Above: California Gov. Arnold Schwarzenegger and Acting Secretary of Cal E.M.A. Matt Bettenhausen walk through rubble as they tour homes that were burned by the Station Fire September 2, 2009 at Vogel Flats near Tujunga, California. Fire officials said that the deadly 140,000 acre Station Fire was human caused. The fire, now 22 percent contained, has destroyed over 70 structures and has forced thousands of evacuations as several thousand homes are continue to be threatened. Two firefighters were also killed on Sunday trying to save an inmate fire-crew camp on Mount Gleason.

— A streak of soot on a rock. Singed bark on a tree. Charred plants and grasses.

Even in a landscape blackened by wildfire, clues abound for investigators following the path of a blaze back to its point of origin and trying to find out how it started.

In the hills above Los Angeles, a team of U.S. Forest Service investigators is undertaking that hunt as they work to learn what, or who, sparked one of the largest wildfires in Southern California history.

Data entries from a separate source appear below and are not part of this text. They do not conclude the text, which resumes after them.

Sb -4.308 9.612 1.285
S -6.835 9.702 1.26
S -1.215 10.099 1.37
Ge -1.84 1.469 1.52
S -6.908 1.246 4.248
S -9.769 4.204 4.216
Sb -6.842 4.209 4.195
S -4.235 4.22 4.206
S -6.834 6.803 4.205
Sb -4.233 6.824 4.208
S -1.286 6.789 4.199
S -4.3 9.744 4.217
S -9.797 9.736 4.263
Sb -1.341 9.653 4.326
Sb -9.709 1.313 4.354
S -1.358 1.27 4.425
Ge -0.008 5.483 5.483
Ge -5.577 11.021 5.504
S -4.287 1.229 6.822
S -6.835 4.202 6.798
Sb -4.23 4.211 6.808
S -1.272 4.196 6.792
S -9.803 6.773 6.782
Sb -6.855 6.794 6.798
S -4.246 6.806 6.8
Sb -9.736 9.65 6.809
S -6.847 9.742 6.8
S -9.775 1.236 6.881
Sb -1.35 1.26 6.924
S -1.31 9.683 6.875
Sb -4.299 1.286 9.631
Sb -1.305 4.344 9.649
Sb -9.711 6.823 9.647
Sb -6.796 9.65 9.63
S -6.822 1.257 9.705
S -9.749 4.277 9.717
S -6.827 6.796 9.734
S -1.275 6.896 9.683
S -9.726 9.73 9.719
S -4.235 9.718 9.723
S -4.259 4.198 9.758
S -1.21 1.417 10.086
Ge -5.544 5.504 11.01
Ge -10.804 11.051 11.021

One interstitial Ge atom (Ge5S32Sb16, charge +1, atomic moments summing to 0.6 μB), loosely relaxed in r2SCAN+rVV10:
53
Lattice="0 11.0586 0 -11.0586 0 0 0 0 11.0586" pbc="T T T"
S -4.265 6.791 1.24
S -9.771 6.91 1.239
S -9.566 1.328 1.27
Sb -6.977 1.286 1.296
S -4.163 1.254 1.289
Sb -9.677 4.332 1.294
S -6.871 4.251 1.254
S -1.318 4.397 1.264
Sb -1.317 6.919 1.258
Sb -4.263 9.648 1.309
S -6.83 9.743 1.276
S -1.228 10.052 1.332
Ge -1.759 1.425 1.494
S -9.767 4.216 4.236
Sb -6.854 4.202 4.194
S -4.239 4.225 4.21
S -6.826 6.799 4.211
Sb -4.225 6.825 4.198
S -1.287 6.785 4.203
S -9.821 9.753 4.174
S -4.313 9.755 4.246
Sb -9.729 1.31 4.308
S -6.915 1.252 4.279
Sb -1.354 9.691 4.269
S -1.373 1.274 4.352
Ge -0.014 5.494 5.498
Ge -5.589 11.027 5.539
S -4.281 1.233 6.838
S -6.823 4.207 6.793
Sb -4.211 4.2 6.813
S -1.277 4.194 6.788
S -9.804 6.782 6.795
Sb -6.849 6.807 6.812
S -4.24 6.799 6.791
Sb -9.745 9.673 6.768
S -6.848 9.737 6.824
S -9.784 1.25 6.876
Sb -1.333 1.249 6.924
S -1.311 9.709 6.865
S -9.665 9.668 9.625
S -6.835 1.266 9.748
Sb -4.268 1.297 9.675
S -9.777 4.223 9.746
Sb -1.321 4.301 9.671
Sb -9.735 6.808 9.667
S -6.842 6.795 9.741
S -1.288 6.901 9.719
Sb -6.787 9.683 9.68
S -4.282 4.204 9.759
S -4.184 9.748 9.772
S -1.24 1.413 9.988
Ge -10.783 11.025 10.945
Ge -5.563 5.506 11.018

S in place of one Sb atom (Ge4S33Sb15, charge +1), relaxed in r2SCAN+rVV10:
52
Lattice="0 11.0586 0 -11.0586 0 0 0 0 11.0586" pbc="T T T"
Ge -10.993 0.062 0.069
S -4.248 6.807 1.186
Sb -4.204 9.731 1.248
S -4.187 1.282 1.273
S -1.275 4.243 1.306
S -6.785 4.27 1.298
Sb -1.324 6.85 1.252
S -9.774 6.87 1.274
S -6.811 9.782 1.308
S -1.239 9.814 1.307
S -9.719 1.335 1.357
Sb -6.78 1.383 1.367
Sb -9.674 4.276 1.366
Sb -1.264 9.787 4.144
S -1.299 1.292 4.247
S -4.465 4.222 4.206
S -6.83 6.588 4.207
S -1.363 6.75 4.213
Sb -4.127 6.925 4.21
S -4.304 9.688 4.212
S -6.821 1.318 4.261
Sb -9.7 1.353 4.28
S -9.734 4.233 4.26
S -9.76 9.754 4.251
S -6.544 4.508 4.498
Ge -0.036 5.472 5.486
Ge -5.58 11.018 5.486
S -6.835 4.219 6.579
S -1.37 4.187 6.742
S -6.866 9.684 6.741
S -4.275 1.183 6.823
Sb -1.345 1.236 6.844
S -9.87 6.777 6.823
S -4.216 6.837 6.821
Sb -9.815 9.708 6.848
S -1.332 9.717 6.81
S -9.795 1.256 6.876
Sb -4.119 4.228 6.927
Sb -6.825 6.935 6.928
Sb -4.207 1.243 9.72
S -4.302 4.204 9.67
Sb -9.81 6.847 9.72
S -6.852 6.754 9.67
S -1.313 6.811 9.742
S -4.24 9.74 9.739
S -6.809 1.314 9.774
S -1.252 1.301 9.828
Sb -1.239 4.138 9.803
S -9.742 4.245 9.771
S -9.751 9.804 9.829
Sb -6.913 9.814 9.804
Ge -5.557 5.499 10.998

The blaze has claimed the lives of two firefighters, ravaged more than 250 square miles, destroyed more than 60 homes and continues to chew through a forest normally enjoyed by Los Angeles residents escaping the sweltering city.

Authorities have provided scant details about how the blaze began, but its origin is being treated as a potential crime scene.

Deputy incident commander Carlton Joseph said the fire was human-caused, though he and other officials later backtracked and said they are looking at all possible causes.

Jeff Tunnell, a wildfire investigator for the Bureau of Land Management, said even in charred terrain, investigators can detect important signs in the soot.

"Fire creates evidence as well as destroys it," Tunnell said. "We can follow fire progression back to the point at which it started."

The key for investigators is to pinpoint that origin as fast as possible. They start at the place firefighters were first called, then interview witnesses and look for indicators on the ground to work backward to the fire's place of ignition.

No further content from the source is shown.